Jensen, a 43-year-old lawyer who lives in Reston, Va., and also has a home in California, read about Mount Auburn’s statement on the Internet and send accusations to Cincinnati Presbytery against Mount Auburn’s pastor, Steve Van Kuiken, and its pastor emeritus, Hal Porter.
Jensen also has made complaints regarding the ordination last fall of Katie Morrison, a lesbian who has said publicly that she lives in a committed relationship with a female partner. Jensen said he has accused six Presbyterian pastors in Redwoods Presbytery of “willful and deliberate” violations of their ordination vows for participating in Morrison’s ordination as a minister last October at First church in San Anselmo, Calif., and has alleged that Morrison tried to mislead presbytery examiners and that she does not comply with the constitutional fidelity and chastity standards.
Jensen said he also has made accusations against other ministers in other presbyteries — Yellowstone, Baltimore and National Capital among them — all involving people he does not know and situations he became familiar with by reading the Presbyterian Layman and the Web sites for the Presbyterian Coalition, an evangelical group, and That All May Freely Serve, an organization that’s working to open ordination in the PC(USA) to non-celibate gays and lesbians.
He argues — and others agree — that for someone to openly state defiance is in essence to invite a disciplinary challenge. Even some on the other side admit that “If you say, ‘Here we are, come and get us,’ you can hardly complain when they come,” said one minister who disagrees with the “fidelity and chastity” standard.
“I’m trying to uphold the Constitution and to enforce it,” Jensen said in an interview. “Every one of these individuals that I’ve [accused] has himself or herself taken the initiative to not only defy the Constitution, but have publicized their defiance . . . These are not shy people.”
Jensen, who described himself as a “cradle Presbyterian,” said he’s been a member since 1979 of St. Andrews church, Newport Beach, Calif. He lived in California for years before taking a job recently on the East Coast. Jensen said he will make accusations against “everyone I know about” who’s violating the Constitution — so far, he’s made more than a dozen, and is contemplating more, in what he sees as “pretty much of a black and white issue.”
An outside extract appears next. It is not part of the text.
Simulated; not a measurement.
{"material": "amorphous Hf₀.₆Mg₀.₄O₁.₆ on monolayer WS₂", "family": "amorphous insulators on monolayer channels", "design": {"channel": "WS2", "host": "Hf", "guest": "Mg", "share": 0.4, "nitrogen": 0}, "what": "one cell of amorphous Hf₀.₆Mg₀.₄O₁.₆", "formula": "Hf24Mg16O64", "method": "Quenched from the melt with the learned potential PET-MAD, which also gave the vibrations, and relaxed with its cell in r²SCAN (our DFT code). The gap with vibrations is from one snapshot, so its difference from the gap at rest is noisy. A gap is at Γ. It passes over one filled level for every 20 anions, and up to as many empty ones that are spread over fewer than ten atoms. The optical permittivity is from r²SCAN in VASP.", "check_against_measurements": {"summary": "This method failed its check, against 20 barriers for holes by photoemission on MoS₂ and WS₂ of one or more layers. A change of insulator was 1.31 eV off (root mean square), where 0.5 was allowed and predicting no change gives 1.28. The values were 1.0 eV off, and the worst, one each of TiO₂ and ZnO, 2.5 eV. Three changes of channel on silica were 0.95 eV off, against 0.57. Six conduction edges by internal photoemission were from 0.4 eV too low to 1.4 eV too high. These figures are from before hydrogen was tethered to the anions in the melt. The channel's gap, which the barrier for electrons subtracts, is unchecked, as are the density, the permittivity and the bonds.", "properties": {}}, "caveats": ["By our own rule, a cell is partly crystallised if its cations' strongest Bragg peak is over half a perfect crystal's. Glassy ones have 0.15 to 0.4 of it, and some lie between.", "The hybrid's gaps of these glasses can miss those of real films by about 2 eV either way. Silica's is 9.9 eV against a measured 8.9 (Afanas'ev and Stesmans, 2000)."], "quench_ps": 13.8, "partly_crystallised": false, "density_g_cm3": 7.292, "optical_permittivity_zz": 3.642, "gap_ev": {"r2scan": 4.779, "hse06": 5.78, "dielectric_dependent_pbe0": 6.751, "dielectric_dependent_pbe0_with_vibrations": 6.158}, "cations": {"Hf": {"anions_around": 6.125, "median_bond_angstrom": 2.084}, "Mg": {"anions_around": 4.812, "median_bond_angstrom": 2.028}}, "largest_force_left_ev_angstrom": 0.02, "structure_from_learned_potential": {"lattice_angstrom": [[10.923, 0.0, 0.0], [0.0, 10.923, 0.0], [0.0, 0.0, 10.923]], "sites_fractional": [["O", 0.1745, 0.9028, 0.4065], ["O", 0.7425, 0.7879, 0.1671], ["Hf", 0.8398, 0.1615, 0.9381], ["O", 0.9888, 0.7269, 0.7598], ["Hf", 0.9988, 0.9648, 0.4272], ["Mg", 0.4458, 0.5147, 0.2545], ["O", 0.6863, 0.6002, 0.6308], ["O", 0.5017, 0.694, 0.2081], ["Mg", 0.9179, 0.4703, 0.4157], ["O", 0.3167, 0.3927, 0.211], ["O", 0.1876, 0.6839, 0.5913], ["Mg", 0.8683, 0.9267, 0.1088], ["Hf", 0.6519, 0.1919, 0.2276], ["O", 0.7259, 0.7369, 0.8806], ["O", 0.044, 0.949, 0.6263], ["Hf", 0.4791, 0.1805, 0.5083], ["Hf", 0.7927, 0.4641, 0.6955], ["O", 0.2226, 0.425, 0.5841], ["Mg", 0.3984, 0.5072, 0.9996], ["O", 0.4376, 0.2489, 0.6677], ["Hf", 0.6175, 0.6948, 0.0613], ["Mg", 0.2092, 0.0115, 0.0067], ["Hf", 0.0294, 0.3951, 0.9517], ["Hf", 0.8445, 0.7249, 0.3215], ["O", 0.0639, 0.125, 0.3528], ["Mg", 0.5181, 0.068, 0.0043], ["O", 0.2111, 0.1101, 0.1605], ["O", 0.4632, 0.7002, 0.5671], ["Mg", 0.1417, 0.2764, 0.4812], ["O", 0.922, 0.1099, 0.1037], ["O", 0.2827, 0.854, 0.0436], ["Mg", 0.3807, 0.0959, 0.7799], ["O", 0.7677, 0.5735, 0.0448], ["Hf", 0.8877, 0.6683, 0.934], ["O", 0.3129, 0.9381, 0.7104], ["O", 0.6493, 0.4823, 0.8312], ["Mg", 0.3999, 0.8071, 0.9145], ["Hf", 0.8223, 0.193, 0.62], ["O", 0.5145, 0.81, 0.7707], ["O", 0.8715, 0.0783, 0.7646], ["O", 0.1589, 0.7305, 0.2161], ["Hf", 0.3217, 0.248, 0.093], ["Hf", 0.3459, 0.5613, 0.5262], ["O", 0.5516, 0.0542, 0.8266], ["Hf", 0.3061, 0.3565, 0.7493], ["O", 0.6728, 0.2197, 0.0318], ["O", 0.4083, 0.5142, 0.7087], ["Hf", 0.063, 0.1085, 0.7446], ["O", 0.4852, 0.6437, 0.9317], ["O", 0.2245, 0.1917, 0.7364], ["O", 0.0214, 0.216, 0.8925], ["O", 0.8122, 0.283, 0.2759], ["Mg", 0.6141, 0.6505, 0.4694], ["Hf", 0.2672, 0.0344, 0.3205], ["O", 0.4918, 0.9944, 0.5079], ["O", 0.7245, 0.8921, 0.655], ["O", 0.349, 0.3527, 0.9342], ["O", 0.4763, 0.173, 0.1548], ["O", 0.5519, 0.8733, 0.015], ["Mg", 0.5765, 0.8713, 0.2517], ["O", 0.0611, 0.3745, 0.3437], ["O", 0.2634, 0.5838, 0.3629], ["O", 0.1157, 0.9669, 0.86], ["Hf", 0.1494, 0.7252, 0.033], ["Hf", 0.6908, 0.4104, 0.9938], ["O", 0.9209, 0.5121, 0.8288], ["O", 0.2215, 0.7154, 0.8524], ["O", 0.5, 0.5053, 0.4293], ["O", 0.0348, 0.5665, 0.0377], ["O", 0.304, 0.1722, 0.4363], ["Hf", 0.5468, 0.6284, 0.7505], ["O", 0.1073, 0.34, 0.111], ["Hf", 0.0805, 0.569, 0.6961], ["Hf", 0.1547, 0.5117, 0.2224], ["O", 0.1491, 0.4455, 0.8147], ["Hf", 0.6808, 0.9706, 0.4899], ["O", 0.6528, 0.1434, 0.5695], ["Hf", 0.1644, 0.842, 0.7316], ["O", 0.7701, 0.9904, 0.966], ["O", 0.5662, 0.2708, 0.3692], ["O", 0.7551, 0.565, 0.3755], ["Mg", 0.1242, 0.7203, 0.3985], ["O", 0.9333, 0.786, 0.4786], ["O", 0.3464, 0.109, 0.957], ["Mg", 0.6635, 0.4125, 0.413], ["O", 0.7901, 0.2943, 0.7803], ["O", 0.4003, 0.9259, 0.2725], ["O", 0.2715, 0.5872, 0.0876], ["O", 0.6629, 0.0288, 0.2969], ["Mg", 0.4404, 0.8663, 0.617], ["O", 0.0085, 0.2173, 0.5985], ["O", 0.9297, 0.8939, 0.2752], ["Hf", 0.9859, 0.2346, 0.2251], ["O", 0.5535, 0.4688, 0.1006], ["O", 0.8478, 0.0493, 0.4921], ["Hf", 0.6629, 0.9161, 0.8334], ["O", 0.9767, 0.8022, 0.0173], ["O", 0.7808, 0.3614, 0.5402], ["O", 0.9513, 0.5135, 0.5906], ["Mg", 0.3373, 0.7732, 0.2016], ["O", 0.6756, 0.8051, 0.4034], ["O", 0.9939, 0.6056, 0.3163], ["Mg", 0.8938, 0.8327, 0.6474], ["O", 0.8657, 0.3458, 0.0199]]}, "structure_after_r2scan": {"lattice_angstrom": [[10.891, 0.175, 0.021], [0.175, 11.096, 0.096], [0.021, 0.096, 10.739]], "sites_fractional": [["O", 0.1775, 0.901, 0.4076], ["O", 0.7429, 0.7856, 0.168], ["Hf", 0.8422, 0.1626, 0.9385], ["O", 0.9928, 0.7237, 0.7638], ["Hf", 0.9988, 0.9636, 0.4245], ["Mg", 0.4341, 0.5172, 0.2517], ["O", 0.6848, 0.6035, 0.629], ["O", 0.5036, 0.6954, 0.2174], ["Mg", 0.9162, 0.4714, 0.4123], ["O", 0.3157, 0.3854, 0.2167], ["O", 0.1866, 0.6832, 0.5902], ["Mg", 0.8688, 0.9243, 0.1058], ["Hf", 0.6478, 0.1897, 0.2226], ["O", 0.7303, 0.7401, 0.8913], ["O", 0.0422, 0.9485, 0.6251], ["Hf", 0.4797, 0.184, 0.5054], ["Hf", 0.7914, 0.465, 0.6938], ["O", 0.222, 0.4278, 0.5818], ["Mg", 0.4017, 0.5066, 0.993], ["O", 0.4405, 0.2498, 0.6671], ["Hf", 0.6189, 0.6886, 0.0674], ["Mg", 0.1977, 0.0128, 0.0111], ["Hf", 0.0321, 0.392, 0.949], ["Hf", 0.8457, 0.7263, 0.3254], ["O", 0.0588, 0.1219, 0.3506], ["Mg", 0.492, 0.0488, 0.0113], ["O", 0.2119, 0.1092, 0.1655], ["O", 0.4572, 0.7003, 0.5644], ["Mg", 0.143, 0.2784, 0.4826], ["O", 0.9313, 0.1049, 0.1011], ["O", 0.2822, 0.8574, 0.0453], ["Mg", 0.374, 0.0937, 0.7756], ["O", 0.7728, 0.5695, 0.0513], ["Hf", 0.8919, 0.6652, 0.9393], ["O", 0.308, 0.9396, 0.7036], ["O", 0.6499, 0.4864, 0.8335], ["Mg", 0.3986, 0.8055, 0.9143], ["Hf", 0.821, 0.1957, 0.617], ["O", 0.516, 0.8094, 0.7683], ["O", 0.8755, 0.0851, 0.7638], ["O", 0.1628, 0.739, 0.2182], ["Hf", 0.3149, 0.2485, 0.0923], ["Hf", 0.3464, 0.5611, 0.5259], ["O", 0.5403, 0.0477, 0.8333], ["Hf", 0.3075, 0.3558, 0.7474], ["O", 0.6801, 0.2287, 0.032], ["O", 0.4085, 0.5118, 0.7103], ["Hf", 0.0659, 0.1091, 0.7406], ["O", 0.4879, 0.6454, 0.934], ["O", 0.2227, 0.1974, 0.7261], ["O", 0.0251, 0.2179, 0.8883], ["O", 0.8067, 0.2793, 0.2742], ["Mg", 0.6098, 0.6502, 0.4611], ["Hf", 0.2675, 0.0352, 0.327], ["O", 0.4945, 0.9999, 0.5109], ["O", 0.7281, 0.8978, 0.6614], ["O", 0.3497, 0.3536, 0.9346], ["O", 0.4749, 0.1694, 0.1487], ["O", 0.5482, 0.8687, 0.0202], ["Mg", 0.5817, 0.8723, 0.2502], ["O", 0.0566, 0.3714, 0.3391], ["O", 0.2611, 0.5784, 0.361], ["O", 0.1133, 0.9656, 0.859], ["Hf", 0.1553, 0.7243, 0.0373], ["Hf", 0.6976, 0.4124, 0.9973], ["O", 0.9193, 0.5117, 0.8299], ["O", 0.2346, 0.7208, 0.8557], ["O", 0.5001, 0.5052, 0.4279], ["O", 0.0442, 0.5619, 0.0407], ["O", 0.3021, 0.1725, 0.4391], ["Hf", 0.5428, 0.6289, 0.748], ["O", 0.1153, 0.3328, 0.1067], ["Hf", 0.0781, 0.5678, 0.6902], ["Hf", 0.1536, 0.5041, 0.2217], ["O", 0.1511, 0.4493, 0.814], ["Hf", 0.6831, 0.973, 0.4909], ["O", 0.6534, 0.1456, 0.5669], ["Hf", 0.1654, 0.8408, 0.731], ["O", 0.7687, 0.9954, 0.9659], ["O", 0.5628, 0.2737, 0.3631], ["O", 0.7548, 0.5666, 0.3694], ["Mg", 0.1237, 0.7189, 0.3983], ["O", 0.9382, 0.7847, 0.4816], ["O", 0.3296, 0.1115, 0.9539], ["Mg", 0.6648, 0.4119, 0.3997], ["O", 0.7904, 0.2983, 0.7827], ["O", 0.4051, 0.9311, 0.2741], ["O", 0.2803, 0.5845, 0.0953], ["O", 0.6643, 0.0281, 0.294], ["Mg", 0.4392, 0.8668, 0.6117], ["O", 0.0059, 0.2179, 0.5927], ["O", 0.9268, 0.892, 0.2752], ["Hf", 0.982, 0.2347, 0.2201], ["O", 0.5564, 0.472, 0.1029], ["O", 0.848, 0.0498, 0.4923], ["Hf", 0.6595, 0.9148, 0.84], ["O", 0.9785, 0.7967, 0.0199], ["O", 0.7772, 0.3648, 0.5381], ["O", 0.9491, 0.5123, 0.5876], ["Mg", 0.3402, 0.7829, 0.2079], ["O", 0.6773, 0.8069, 0.4095], ["O", 0.9969, 0.6056, 0.3159], ["Mg", 0.8969, 0.835, 0.651], ["O", 0.8749, 0.3427, 0.0296]]}, "run_times": ["r²SCAN and HSE06 on the channel in our DFT code, 2 runs (3 to 12 atoms): 22 to 28 s each on 16 vCPUs (AMD EPYC, Intel Xeon).", "melt, quench and vibrations of the glass with PET-MAD, 6 runs (104 atoms): 1,534 to 2,556 s each on 4 vCPUs (AMD EPYC).", "r²SCAN relaxation of the glass in our DFT code, 6 runs (104 atoms): 89 to 651 s each on 16 vCPUs (AMD EPYC, Intel Xeon).", "levels of the glass in our DFT code, once with HSE06 and twice with dielectric-dependent PBE0, 6 runs (104 atoms): 507 to 1,567 s each on 16 vCPUs (AMD EPYC, Intel Xeon).", "melt and quench of the film with PET-MAD, 16 runs (129 atoms): 1,601 to 2,731 s each on 4 vCPUs (AMD EPYC).", "relaxation of the sheet on the film with PET-MAD and D3, 16 runs (165 atoms): 319 to 992 s each on 4 vCPUs (AMD EPYC).", "r²SCAN+rVV10 relaxation of the stack in our DFT code, 16 runs (165 atoms): 70 to 159 s each on 16 vCPUs (AMD EPYC, Intel Xeon)."]}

In Jensen’s view, those who defy the denomination’s Constitution are seeking to “destroy our church.” The presbyteries have voted repeatedly to uphold the fidelity and chastity standard and “the issue is settled,” he said. The PC(USA) is a connectional denomination, and “to tear that down is to seek to destroy the Presbyterian church,” Jensen said. “This is not a congregational church. Ordination in one presbytery is ordination for the entire church.” If you disagree, “change the Constitution — fight to change it— but don’t destroy it. I take great umbrage at those who would defy our Constitution.”
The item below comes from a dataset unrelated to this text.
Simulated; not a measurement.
{"material": "amorphous Hf₀.₉Ti₀.₁O₂ on SiGe", "family": "amorphous insulators on silicon, germanium and other cubic channels", "design": {"channel": "SiGe", "host": "Hf", "guest": "Ti", "share": 0.1, "nitrogen": 0}, "what": "one periodic stack of amorphous Hf₀.₉Ti₀.₁O₂ and SiGe(001), with two interfaces", "formula": "Hf35Ti4Ge44O94Si44", "method": "A stack is periodic, with two abrupt interfaces on SiGe(001), and has no native oxide, interlayer, hydrogen or fixed charge. The insulator has just enough extra anions to take the electrons of the faces' cut bonds. The channel is an unstrained, ordered cell of eight atoms, and not a random alloy. The insulator was melted and quenched between the faces by the learned potential PET-MAD, with every mass set to 25 u, under restraints that keep the channel whole, its back bonds free of anions, the anions apart and the film unpolarised. Then r²SCAN relaxed it for up to about eight steps at one k-point, with the channel's inner planes held, and lined up the two sides by the potentials at their atoms. The insulator's edges are medians over 6 cells of the glass alone, which PET-MAD quenched and r²SCAN relaxed. They are from PBE0 with 1/ε∞ of exact exchange, in one snapshot of PET-MAD's zero-point and 300 K vibrations. The channel's edges are HSE06's at r²SCAN's lattice, with the valence edge raised as spin–orbit coupling raises r²SCAN's. The code is our DFT code, but for the channel's lattice and spin–orbit shift and the glass's ε∞, which are VASP's.", "check_against_measurements": {"summary": "This method failed its check, against internal photoemission from one group on 12 channels and photoemission from seven groups on silicon. Between channels, a change in the insulator's conduction edge over the channel's valence edge was 0.68 eV off (root mean square), where 0.5 was allowed and predicting no change gives 0.70. A change of insulator was 0.69 eV off for electrons, against 0.64, and 0.87 for holes, against 0.92. Without silica, both were about twice as far off as predicting no change. Against internal photoemission, the conduction edges of insulators other than silica lay 0.5 eV too low on silicon, on average, and 0.5 eV too high on germanium. Barriers for holes were 0.7 eV too high on average, and Al₂O₃'s and HfO₂'s on silicon 0.9 to 2.3 eV too high. Nine of the alloy channels weren't compared, SiGe among them. The channel's gap, which the barrier for electrons subtracts, is unchecked, as are the density, the permittivity and the bonds.", "properties": {}}, "caveats": ["The potential feels no long-range field, and it sets where the ions near the interface end up, and so the interface's dipole. Melting eight pairs again in r²SCAN moved their mean barriers by up to 0.7 eV, and the standard errors leave that out.", "A stack has a gap if r²SCAN gives it over 0.3 eV at its one k-point. The others are averaged in, and the mean is unsound if they are the majority.", "By our own rule, a cell is partly crystallised if its cations' strongest Bragg peak is over half a perfect crystal's. Glassy ones have 0.15 to 0.4 of it, and some lie between.", "The hybrid's gaps of these glasses can miss those of real films by about 2 eV either way. Silica's is 9.9 eV against a measured 8.9 (Afanas'ev and Stesmans, 2000)."], "this_stack": {"electron_barrier_ev": 1.999, "hole_barrier_ev": 2.947, "r2scan_gap_at_one_k_point_ev": 0.621}, "mean_of_all_stacks": {"electron_barrier_ev": 1.867, "hole_barrier_ev": 3.077, "percent_with_a_gap": 100.0}, "partly_crystallised": false, "strongest_bragg_peak_of_the_cations": 0.256, "mean_atom_of_the_channel_faces": {"bonds_to_insulator_anions": 1.938, "bonds_to_insulator_cations": 0.0, "bonds_along_the_face": 0.0, "share_with_under_four_bonds": 0.062}, "largest_force_left_ev_angstrom": 0.103, "quench_ps": 13.8, "structure_from_learned_potential": {"lattice_angstrom": [[11.106, 0.0, 0.0], [0.0, 11.106, 0.0], [0.0, 0.0, 30.514]], "sites_fractional": [["Si", 0.0253, 0.0451, 0.4607], ["Ge", 0.241, 0.2453, 0.4428], ["Si", 0.011, 0.5431, 0.4635], ["Ge", 0.2278, 0.7389, 0.4471], ["Si", 0.5326, 0.0239, 0.4607], ["Ge", 0.737, 0.2401, 0.4487], ["Si", 0.5276, 0.5362, 0.4629], ["Ge", 0.7504, 0.7408, 0.4533], ["Si", 0.1077, 0.3918, 0.4131], ["Ge", 0.3924, 0.12, 0.4094], ["Si", 0.1075, 0.8866, 0.4114], ["Ge", 0.3839, 0.6232, 0.411], ["Si", 0.6133, 0.3854, 0.4121], ["Ge", 0.8842, 0.1265, 0.4085], ["Si", 0.6244, 0.8816, 0.4121], ["Ge", 0.8846, 0.6256, 0.4075], ["Si", 0.005, 0.2547, 0.3645], ["Ge", 0.2462, 0.0005, 0.3657], ["Si", 0.0028, 0.7549, 0.3634], ["Ge", 0.2478, 0.5009, 0.366], ["Si", 0.5047, 0.2553, 0.3642], ["Ge", 0.7505, 0.0005, 0.3648], ["Si", 0.5054, 0.7526, 0.3656], ["Ge", 0.747, 0.5004, 0.3652], ["Si", 0.1223, 0.125, 0.3185], ["Ge", 0.3778, 0.375, 0.3185], ["Si", 0.1223, 0.625, 0.3185], ["Ge", 0.3778, 0.875, 0.3185], ["Si", 0.6223, 0.125, 0.3185], ["Ge", 0.8778, 0.375, 0.3185], ["Si", 0.6223, 0.625, 0.3185], ["Ge", 0.8778, 0.875, 0.3185], ["Si", 0.0027, 0.0, 0.273], ["Ge", 0.2472, 0.25, 0.273], ["Si", 0.0027, 0.5, 0.273], ["Ge", 0.2472, 0.75, 0.273], ["Si", 0.5027, 0.0, 0.273], ["Ge", 0.7472, 0.25, 0.273], ["Si", 0.5027, 0.5, 0.273], ["Ge", 0.7472, 0.75, 0.273], ["Si", 0.1223, 0.375, 0.2275], ["Ge", 0.3778, 0.125, 0.2275], ["Si", 0.1223, 0.875, 0.2275], ["Ge", 0.3778, 0.625, 0.2275], ["Si", 0.6223, 0.375, 0.2275], ["Ge", 0.8778, 0.125, 0.2275], ["Si", 0.6223, 0.875, 0.2275], ["Ge", 0.8778, 0.625, 0.2275], ["Si", 0.0027, 0.25, 0.182], ["Ge", 0.2472, 0.0, 0.182], ["Si", 0.0027, 0.75, 0.182], ["Ge", 0.2472, 0.5, 0.182], ["Si", 0.5027, 0.25, 0.182], ["Ge", 0.7472, 0.0, 0.182], ["Si", 0.5027, 0.75, 0.182], ["Ge", 0.7472, 0.5, 0.182], ["Si", 0.1223, 0.125, 0.1365], ["Ge", 0.3778, 0.375, 0.1365], ["Si", 0.1223, 0.625, 0.1365], ["Ge", 0.3778, 0.875, 0.1365], ["Si", 0.6223, 0.125, 0.1365], ["Ge", 0.8778, 0.375, 0.1365], ["Si", 0.6223, 0.625, 0.1365], ["Ge", 0.8778, 0.875, 0.1365], ["Si", 0.0102, 0.9956, 0.0873], ["Ge", 0.2445, 0.2472, 0.0917], ["Si", 0.0054, 0.5005, 0.0899], ["Ge", 0.2492, 0.7421, 0.0886], ["Si", 0.5065, 0.9999, 0.0935], ["Ge", 0.7519, 0.2418, 0.0874], ["Si", 0.5083, 0.4956, 0.0889], ["Ge", 0.7575, 0.737, 0.0931], ["Si", 0.1244, 0.3731, 0.0453], ["Ge", 0.3769, 0.1192, 0.0497], ["Si", 0.1239, 0.8586, 0.0395], ["Ge", 0.3841, 0.6187, 0.0426], ["Si", 0.62, 0.3623, 0.0411], ["Ge", 0.89, 0.1207, 0.039], ["Si", 0.6331, 0.8693, 0.0547], ["Ge", 0.879, 0.6174, 0.0422], ["Si", 0.9929, 0.2754, 0.9959], ["Ge", 0.2915, 0.9629, 0.0017], ["Si", 0.9791, 0.7527, 0.9932], ["Ge", 0.277, 0.4639, 0.9978], ["Si", 0.4753, 0.2469, 0.9997], ["Ge", 0.7694, 0.9579, 0.0026], ["Si", 0.5122, 0.7624, 0.0078], ["Ge", 0.7661, 0.4717, 0.9947], ["O", 0.3182, 0.4815, 0.7266], ["O", 0.6878, 0.9631, 0.9515], ["Hf", 0.2932, 0.1901, 0.8435], ["O", 0.8186, 0.7203, 0.789], ["Hf", 0.6078, 0.1546, 0.6099], ["Hf", 0.454, 0.8543, 0.8282], ["O", 0.2921, 0.5676, 0.8511], ["O", 0.6169, 0.0717, 0.8874], ["O", 0.0095, 0.2695, 0.6659], ["O", 0.2457, 0.3965, 0.6398], ["Hf", 0.5805, 0.8246, 0.6187], ["Hf", 0.3976, 0.7988, 0.7034], ["O", 0.9348, 0.0048, 0.6887], ["Hf", 0.7887, 0.0049, 0.8956], ["Ti", 0.0401, 0.2155, 0.8937], ["O", 0.9184, 0.7452, 0.709], ["Hf", 0.2179, 0.9033, 0.6308], ["O", 0.8113, 0.8477, 0.8642], ["O", 0.9163, 0.1117, 0.9114], ["Hf", 0.2185, 0.9218, 0.89], ["O", 0.0521, 0.8772, 0.8727], ["O", 0.1291, 0.6265, 0.4698], ["Hf", 0.778, 0.3393, 0.5545], ["O", 0.3312, 0.3451, 0.8044], ["O", 0.2262, 0.5029, 0.9455], ["O", 0.0946, 0.7696, 0.778], ["O", 0.309, 0.0891, 0.7929], ["O", 0.4772, 0.7436, 0.5655], ["O", 0.4445, 0.2201, 0.6164], ["Hf", 0.9094, 0.9215, 0.6318], ["Hf", 0.0038, 0.1242, 0.5677], ["O", 0.3879, 0.0054, 0.8707], ["O", 0.2333, 0.7989, 0.5814], ["O", 0.8453, 0.4641, 0.8153], ["O", 0.4564, 0.2584, 0.8646], ["O", 0.159, 0.3194, 0.8587], ["O", 0.2286, 0.8929, 0.7085], ["Ti", 0.2936, 0.1626, 0.6101], ["Hf", 0.6158, 0.1829, 0.8366], ["O", 0.7346, 0.5979, 0.866], ["O", 0.2402, 0.7742, 0.9267], ["O", 0.8013, 0.3507, 0.7088], ["Hf", 0.7381, 0.7385, 0.7056], ["O", 0.7332, 0.3123, 0.6291], ["Hf", 0.7315, 0.8857, 0.8033], ["O", 0.4456, 0.9949, 0.7215], ["O", 0.8565, 0.0882, 0.6089], ["O", 0.8028, 0.1389, 0.7431], ["O", 0.8818, 0.8562, 0.9789], ["O", 0.8226, 0.759, 0.5042], ["O", 0.5352, 0.4726, 0.8008], ["O", 0.4999, 0.5414, 0.8993], ["O", 0.2453, 0.0868, 0.6594], ["O", 0.6503, 0.2233, 0.5536], ["O", 0.0681, 0.8149, 0.6589], ["Ti", 0.5622, 0.5923, 0.563], ["Hf", 0.4917, 0.9954, 0.9284], ["Hf", 0.4354, 0.3537, 0.7511], ["O", 0.1286, 0.506, 0.7769], ["O", 0.7963, 0.5986, 0.6593], ["O", 0.6964, 0.8991, 0.738], ["Hf", 0.8431, 0.195, 0.6785], ["O", 0.9212, 0.9283, 0.7853], ["Hf", 0.1496, 0.3938, 0.7236], ["O", 0.879, 0.3595, 0.9836], ["O", 0.1541, 0.2309, 0.5839], ["O", 0.7455, 0.8521, 0.6502], ["O", 0.6849, 0.705, 0.5813], ["O", 0.0615, 0.627, 0.85], ["O", 0.6355, 0.1243, 0.4674], ["Hf", 0.3785, 0.5011, 0.6606], ["O", 0.9615, 0.2209, 0.835], ["O", 0.0235, 0.6749, 0.9518], ["Hf", 0.0677, 0.378, 0.6197], ["O", 0.2928, 0.256, 0.723], ["O", 0.5896, 0.9848, 0.5941], ["O", 0.7371, 0.5093, 0.9385], ["O", 0.5616, 0.7426, 0.6821], ["O", 0.0657, 0.5039, 0.6798], ["Hf", 0.4261, 0.4459, 0.8518], ["O", 0.7183, 0.5069, 0.5539], ["Hf", 0.6097, 0.0626, 0.7339], ["O", 0.5219, 0.4109, 0.6934], ["Hf", 0.3622, 0.8708, 0.5442], ["O", 0.1418, 0.1341, 0.4654], ["O", 0.3773, 0.7453, 0.77], ["O", 0.2876, 0.813, 0.4916], ["Ti", 0.799, 0.441, 0.8815], ["O", 0.9445, 0.2966, 0.5746], ["O", 0.6348, 0.6342, 0.468], ["Hf", 0.6146, 0.6637, 0.9096], ["O", 0.2976, 0.0109, 0.9461], ["O", 0.5583, 0.2141, 0.7705], ["O", 0.0669, 0.9889, 0.6019], ["O", 0.0953, 0.0517, 0.7508], ["O", 0.94, 0.531, 0.5087], ["O", 0.2774, 0.8122, 0.8398], ["Hf", 0.8488, 0.6454, 0.5539], ["O", 0.6859, 0.5757, 0.7329], ["Hf", 0.9424, 0.118, 0.7824], ["Hf", 0.0419, 0.8819, 0.7255], ["O", 0.1591, 0.1009, 0.8786], ["O", 0.975, 0.0398, 0.5104], ["O", 0.3826, 0.3488, 0.9818], ["O", 0.975, 0.5278, 0.5997], ["O", 0.0733, 0.2449, 0.9533], ["O", 0.4373, 0.8766, 0.9847], ["O", 0.4041, 0.876, 0.6417], ["O", 0.5245, 0.8229, 0.8922], ["O", 0.8151, 0.3031, 0.4925], ["Hf", 0.6979, 0.4493, 0.6756], ["O", 0.4884, 0.5134, 0.5132], ["O", 0.7013, 0.3183, 0.8643], ["O", 0.0375, 0.2956, 0.763], ["O", 0.6614, 0.1208, 0.6751], ["O", 0.9237, 0.7558, 0.5984], ["O", 0.9528, 0.3964, 0.8885], ["Hf", 0.9747, 0.6448, 0.6523], ["O", 0.7745, 0.0686, 0.8288], ["O", 0.6001, 0.6955, 0.9736], ["O", 0.5122, 0.5276, 0.6139], ["O", 0.4723, 0.9751, 0.5039], ["O", 0.6003, 0.7466, 0.8137], ["O", 0.5132, 0.1492, 0.9633], ["Hf", 0.2305, 0.6599, 0.7984], ["Hf", 0.0226, 0.3993, 0.8201], ["Hf",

Knowing that — that there are people in the church who are more than willing to ask for charges against those who practice disobedience — puts dissenting churches in a difficult position. Some evangelicals have called for the Covenant Network, one of the leaders in the fight to allow gays and lesbians to be ordained, to send an unequivocal message to the network’s supporters that the denomination has spoken and that, like it or not, the Constitution now must be obeyed. And evangelicals also are pushing Kirkpatrick, the stated clerk, to become more aggressive in pursuing disciplinary cases against those who flout the Constitution.
Those who want the Constitution changed say they don’t have, at least for now, a unified strategy. Some favor open disobedience. There’s too much at stake, they say, to be quiet and wait for the denomination to change its mind. Others are less comfortable with that — and the question is difficult for congregations that may include both those who want to defy and those who feel obliged to follow the Constitution. It’s also very difficult for those who disagree with Jensen — who don’t consider the question of ordaining gays and lesbians to be at all settled and done with in the PC(USA) — to do what the conservatives insist they must: submit to the fidelity and chastity rule or leave the denomination.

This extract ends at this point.